Allen is one of eight wide receivers who carry a second-round grade, according to Miller.

Perhaps the most overlooked receiver in the draft is Louisiana Tech's Quinton Patton. After beginning his collegiate career at Coffeyville Community College in southeastern Kansas, Patton wanted to transfer to Texas Tech, but instead committed to Louisiana Tech after being turned down by the Red Raiders.

Patton, the No. 38 overall prospect on Miller's big board, caught 183 passes for 2,592 yards and 24 touchdowns in two seasons at Louisiana Tech. While not the biggest (6'0", 204) nor the fastest (4.53) receiver in the draft, Patton possesses great hands, runs precise routes and is a willing blocker downfield.

Playing at a small school hid Patton from nationwide exposure, but NFL scouts surely have their eye on him headed into April's draft. Patton is a candidate to sneak into the bottom portion of the first round, but if he makes it out of the first 32 picks, he won't be around long on Day 2.

Southern Cal wide receiver Robert Woods is another borderline first-round pick. Woods was a highly productive receiver in three years with the Trojans, catching passes from quarterback Matt Barkley.

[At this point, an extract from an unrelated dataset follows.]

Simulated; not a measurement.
{"material": "amorphous Ca₀.₆Si₀.₄O₁.₄ on 4H-SiC", "family": "amorphous insulators on GaN and silicon carbide", "design": {"channel": "4H-SiC", "host": "Ca", "guest": "Si", "share": 0.4, "nitrogen": 0}, "what": "one periodic stack of amorphous Ca₀.₆Si₀.₄O₁.₄ and 4H-SiC(0001), with two interfaces", "formula": "Ca27C120H24O75Si138", "method": "Quenched from the melt with the learned potential PET-MAD, and partly relaxed in r²SCAN with the channel's inner planes held. The barriers use this stack's line-up, HSE06 edges for the channel, and dielectric-dependent PBE0 edges for the vibrating glass. The channel is two mirrored halves, whose backs are capped with hydrogen and face each other across a gap.", "check_against_measurements": {"summary": "Barriers for holes were compared with 18 photoemission values from three groups, mostly of simple oxides on GaN. A change of insulator within one group's values was 0.63 eV off, against 1.03 eV for predicting no change, but among the metal oxides alone it was hardly better than predicting no change. Barriers for electrons failed the same check (1.6 eV off, no better than no change), and oxynitrides, the interface's own dipole and the other properties are unchecked.", "properties": {"barrier for holes": {"bar": "missed, with an error in a change of 0.63 eV, where 0.5 was allowed and predicting no change gives 1.03", "least_change_taken_as_resolved": "0.65 eV"}}, "failed": {"barrier for electrons": "an error in a change of 1.63 eV, against a bar of 0.50 and 1.60 for predicting no change"}}, "known_limit": "Against 12 measured cases on GaN and SiC, ten of this method's conduction edges were within about 0.8 eV, as often high as low. MgO's was about 3 eV too low, and that of an oxide of Al and Ti 1.5 eV too high. So a change in the barrier for electrons between insulators was no better than predicting none.", "caveats": ["By our own rule, a cell is partly crystallised if its cations' strongest Bragg peak is over half a perfect crystal's. Glassy ones have 0.15 to 0.4 of it, and some lie between.", "The hybrid's gaps of these glasses can miss those of real films by about 2 eV either way. Silica's is 9.9 eV against a measured 8.9 (Afanas'ev and Stesmans, 2000), and MgO's barriers on GaN are 2.3 eV for holes and 0.1 for electrons, against a measured 1.2 and 2.8 (Supardan and colleagues, 2019)."], "quench_ps": 13.8, "partly_crystallised": false, "strongest_bragg_peak_of_the_cations": 0.207, "barriers_ev": {"electrons": 0.545, "holes": 3.093}, "r2scan_gap_at_one_k_point_ev": 1.854, "largest_force_left_ev_angstrom": 0.082, "structure_from_learned_potential": {"lattice_angstrom": [[9.228, 5.328, 0.0], [-9.228, 5.328, 0.0], [0.0, 0.0, 47.832]], "sites_fractional": [["Si", 0.0054, 0.5041, 0.574], ["Si", 0.1662, 0.8343, 0.5755], ["Si", 0.0022, 0.0038, 0.5741], ["Si", 0.164, 0.3334, 0.5716], ["Si", 0.3355, 0.6726, 0.574], ["Si", 0.3372, 0.1645, 0.5725], ["Si", 0.4897, 0.4958, 0.5747], ["Si", 0.6672, 0.8343, 0.5744], ["Si", 0.5022, 0.0012, 0.5726], ["Si", 0.6678, 0.335, 0.5712], ["Si", 0.8316, 0.6657, 0.5751], ["Si", 0.8338, 0.1709, 0.5742], ["C", 0.1683, 0.6704, 0.5603], ["C", 0.3332, 0.998, 0.5598], ["C", 0.1709, 0.1678, 0.56], ["C", 0.3314, 0.5024, 0.5599], ["C", 0.5028, 0.8362, 0.56], ["C", 0.4995, 0.3352, 0.56], ["C", 0.6625, 0.6629, 0.5619], ["C", 0.8341, 0.0025, 0.5607], ["C", 0.6673, 0.1682, 0.5592], ["C", 0.8355, 0.5022, 0.5607], ["C", 0.9982, 0.8329, 0.5614], ["C", 0.9991, 0.3349, 0.5597], ["Si", 0.167, 0.6675, 0.5209], ["Si", 0.3327, 0.999, 0.5204], ["Si", 0.1674, 0.1665, 0.5204], ["Si", 0.3333, 0.5008, 0.5205], ["Si", 0.5005, 0.834, 0.5206], ["Si", 0.4995, 0.334, 0.5203], ["Si", 0.6658, 0.6657, 0.5213], ["Si", 0.8333, 0.0004, 0.521], ["Si", 0.6669, 0.1665, 0.5201], ["Si", 0.8341, 0.5009, 0.5207], ["Si", 0.9994, 0.8328, 0.5213], ["Si", 0.9996, 0.3336, 0.5204], ["C", 0.1667, 0.5, 0.5072], ["C", 0.3333, 0.8333, 0.5072], ["C", 0.1667, 1.0, 0.5072], ["C", 0.3333, 0.3333, 0.5072], ["C", 0.5, 0.6667, 0.5072], ["C", 0.5, 0.1667, 0.5072], ["C", 0.6667, 0.5, 0.5072], ["C", 0.8333, 0.8333, 0.5072], ["C", 0.6667, 1.0, 0.5072], ["C", 0.8333, 0.3333, 0.5072], ["C", 0.0, 0.6667, 0.5072], ["C", 0.0, 0.1667, 0.5072], ["Si", 0.1667, 0.5, 0.4676], ["Si", 0.3333, 0.8333, 0.4676], ["Si", 0.1667, 1.0, 0.4676], ["Si", 0.3333, 0.3333, 0.4676], ["Si", 0.5, 0.6667, 0.4676], ["Si", 0.5, 0.1667, 0.4676], ["Si", 0.6667, 0.5, 0.4676], ["Si", 0.8333, 0.8333, 0.4676], ["Si", 0.6667, 1.0, 0.4676], ["Si", 0.8333, 0.3333, 0.4676], ["Si", 0.0, 0.6667, 0.4676], ["Si", 0.0, 0.1667, 0.4676], ["C", 0.1667, 0.6667, 0.4545], ["C", 0.3333, 0.0, 0.4545], ["C", 0.1667, 0.1667, 0.4545], ["C", 0.3333, 0.5, 0.4545], ["C", 0.5, 0.8333, 0.4545], ["C", 0.5, 0.3333, 0.4545], ["C", 0.6667, 0.6667, 0.4545], ["C", 0.8333, 0.0, 0.4545], ["C", 0.6667, 0.1667, 0.4545], ["C", 0.8333, 0.5, 0.4545], ["C", 0.0, 0.8333, 0.4545], ["C", 0.0, 0.3333, 0.4545], ["Si", 0.1667, 0.6667, 0.415], ["Si", 0.3333, 0.0, 0.415], ["Si", 0.1667, 0.1667, 0.415], ["Si", 0.3333, 0.5, 0.415], ["Si", 0.5, 0.8333, 0.415], ["Si", 0.5, 0.3333, 0.415], ["Si", 0.6667, 0.6667, 0.415], ["Si", 0.8333, 0.0, 0.415], ["Si", 0.6667, 0.1667, 0.415], ["Si", 0.8333, 0.5, 0.415], ["Si", 0.0, 0.8333, 0.415], ["Si", 0.0, 0.3333, 0.415], ["C", 1.0, 0.5, 0.402], ["C", 0.1667, 0.8333, 0.402], ["C", 0.0, 0.0, 0.402], ["C", 0.1667, 0.3333, 0.402], ["C", 0.3333, 0.6667, 0.402], ["C", 0.3333, 0.1667, 0.402], ["C", 0.5, 0.5, 0.402], ["C", 0.6667, 0.8333, 0.402], ["C", 0.5, 1.0, 0.402], ["C", 0.6667, 0.3333, 0.402], ["C", 0.8333, 0.6667, 0.402], ["C", 0.8333, 0.1667, 0.402], ["Si", 1.0, 0.5, 0.3624], ["Si", 0.1667, 0.8333, 0.3624], ["Si", 0.0, 0.0, 0.3624], ["Si", 0.1667, 0.3333, 0.3624], ["Si", 0.3333, 0.6667, 0.3624], ["Si", 0.3333, 0.1667, 0.3624], ["Si", 0.5, 0.5, 0.3624], ["Si", 0.6667, 0.8333, 0.3624], ["Si", 0.5, 1.0, 0.3624], ["Si", 0.6667, 0.3333, 0.3624], ["Si", 0.8333, 0.6667, 0.3624], ["Si", 0.8333, 0.1667, 0.3624], ["C", 0.1667, 0.6667, 0.3492], ["C", 0.3333, 0.0, 0.3492], ["C", 0.1667, 0.1667, 0.3492], ["C", 0.3333, 0.5, 0.3492], ["C", 0.5, 0.8333, 0.3492], ["C", 0.5, 0.3333, 0.3492], ["C", 0.6667, 0.6667, 0.3492], ["C", 0.8333, 0.0, 0.3492], ["C", 0.6667, 0.1667, 0.3492], ["C", 0.8333, 0.5, 0.3492], ["C", 0.0, 0.8333, 0.3492], ["C", 0.0, 0.3333, 0.3492], ["H", 0.1667, 0.6667, 0.3268], ["H", 0.3333, 0.0, 0.3268], ["H", 0.1667, 0.1667, 0.3268], ["H", 0.3333, 0.5, 0.3268], ["H", 0.5, 0.8333, 0.3268], ["H", 0.5, 0.3333, 0.3268], ["H", 0.6667, 0.6667, 0.3268], ["H", 0.8333, 0.0, 0.3268], ["H", 0.6667, 0.1667, 0.3268], ["H", 0.8333, 0.5, 0.3268], ["H", 0.0, 0.8333, 0.3268], ["H", 0.0, 0.3333, 0.3268], ["Si", 1.0, 0.5038, 0.9991], ["Si", 0.1679, 0.8403, 0.9975], ["Si", 0.0032, 0.0062, 0.0005], ["Si", 0.169, 0.3331, 0.9993], ["Si", 0.3348, 0.668, 0.9981], ["Si", 0.3404, 0.1736, 0.9998], ["Si", 0.5064, 0.5061, 0.0018], ["Si", 0.6663, 0.8362, 0.0028], ["Si", 0.4987, 0.0016, 0.9987], ["Si", 0.6702, 0.3388, 0.0005], ["Si", 0.8355, 0.6757, 0.0018], ["Si", 0.8303, 0.1662, 0.9998], ["C", 0.1673, 0.6698, 0.0113], ["C", 0.334, 0.0032, 0.0127], ["C", 0.17, 0.1703, 0.0133], ["C", 0.3344, 0.5005, 0.0122], ["C", 0.4987, 0.835, 0.0132], ["C", 0.5055, 0.3393, 0.0137], ["C", 0.6687, 0.671, 0.0154], ["C", 0.8349, 0.0035, 0.0135], ["C", 0.6667, 0.1697, 0.0128], ["C", 0.8364, 0.5062, 0.013], ["C", 0.0027, 0.8394, 0.0131], ["C", 0.0011, 0.3356, 0.0116], ["Si", 0.1669, 0.6676, 0.0517], ["Si", 0.3332, 0.0001, 0.052], ["Si", 0.1674, 0.1672, 0.0526], ["Si", 0.3331, 0.4999, 0.0523], ["Si", 0.4989, 0.8335, 0.0525], ["Si", 0.5009, 0.3339, 0.0529], ["Si", 0.6669, 0.6671, 0.0538], ["Si", 0.8338, 0.0008, 0.053], ["Si", 0.6662, 0.1668, 0.0524], ["Si", 0.8341, 0.5011, 0.0527], ["Si", 0.0011, 0.8348, 0.0526], ["Si", 0.0004, 0.3339, 0.0521], ["C", 0.1667, 0.5, 0.0657], ["C", 0.3333, 0.8333, 0.0657], ["C", 0.1667, 1.0, 0.0657], ["C", 0.3333, 0.3333, 0.0657], ["C", 0.5, 0.6667, 0.0657], ["C", 0.5, 0.1667, 0.0657], ["C", 0.6667, 0.5, 0.0657], ["C", 0.8333, 0.8333, 0.0657], ["C", 0.6667, 1.0, 0.0657], ["C", 0.8333, 0.3333, 0.0657], ["C", 0.0, 0.6667, 0.0657], ["C", 0.0, 0.1667, 0.0657], ["Si", 0.1667, 0.5,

In his least productive season as a true freshman, Woods caught 65 passes for 792 yards and six touchdowns. As a sophomore in 2011, Woods exploded onto the national scene. His 111 receptions were the fifth-most in the country, as were his 15 receiving touchdowns.

Woods, the No. 46 overall prospect on Miller's big board, took a step back as a senior, but he'll still be an early draft pick in April.

The first 32 picks will be made on Thursday, April 25, but there will be pro-ready wide receivers galore coming off the board on Friday. Receiver-needy teams picking at the end of Round 1 could be looking to move down into the early second round to grab a player who fits their offense.

Along with Patton and Woods, Clemson's DeAndre Hopkins will likely come off the board at some point in Round 2. Hopkins is considered to be one of the most polished receivers in this year's crop, and at 6'1", 214 pounds, he has the size to play on the inside or the outside of the formation.

Day 2 of the NFL draft will feature receivers of all shapes and sizes, all skill sets and abilities.

Tennessee wide receiver Justin Hunter (6'4", 196) was more productive than his teammate Cordarrelle Patterson last season, but he remains overshadowed to a degree by Patterson's seemingly limitless potential.

At the combine, Hunter clocked a 4.44 40-yard dash, broad jumped a receiver-best 11'4" and had a vertical jump of 39.5". Hunter tore his ACL in Week 3 of 2011, but prior to his injury, he had set a UT record for receiving yards in the first two games of a season with 314.

Markus Wheaton, who played collegiately at Oregon State, is a versatile player who frustrated opposing defenses not only catching passes but running the ball as well. Wheaton averaged over seven yards per carry with the Beavers, racking up 631 yards and five touchdowns on 83 carries.

As a senior in 2012, Wheaton exploded onto the scene and ranked 14th nationally with 91 receptions. Perhaps the best aspect of Wheaton's game is his ability to create yards after the catch, which figures to translate well to present-day offenses, which tend to get the ball in the hands of their playmakers as quickly as possible.

Other second-day prospects include Texas speedster Marquise Goodwin, Baylor's Terrance Williams, West Virginia's Stedman Bailey and Oklahoma's Kenny Stills.

Teams in Round 1 will surely be tempted by the game-breaking potential of Patterson and Austin. But instead of spending a high first-round selection on a wideout, teams would be wise to wait until Day 2 to address the position.

More so than any other position, the top of this year's draft class is flooded with linemen on both sides of the ball. A team with needs on the line and at wide receiver will likely look to spend an early pick on a "big ugly" before using a second- or third-round pick on a wide receiver.

Patterson and Austin could very well be special at the NFL level. They certainly appear worthy of a first-round selection.

But when looking at the overall depth of this year's wide receiver crop, it's clear that Day 2 is where teams will find the most bang for their buck.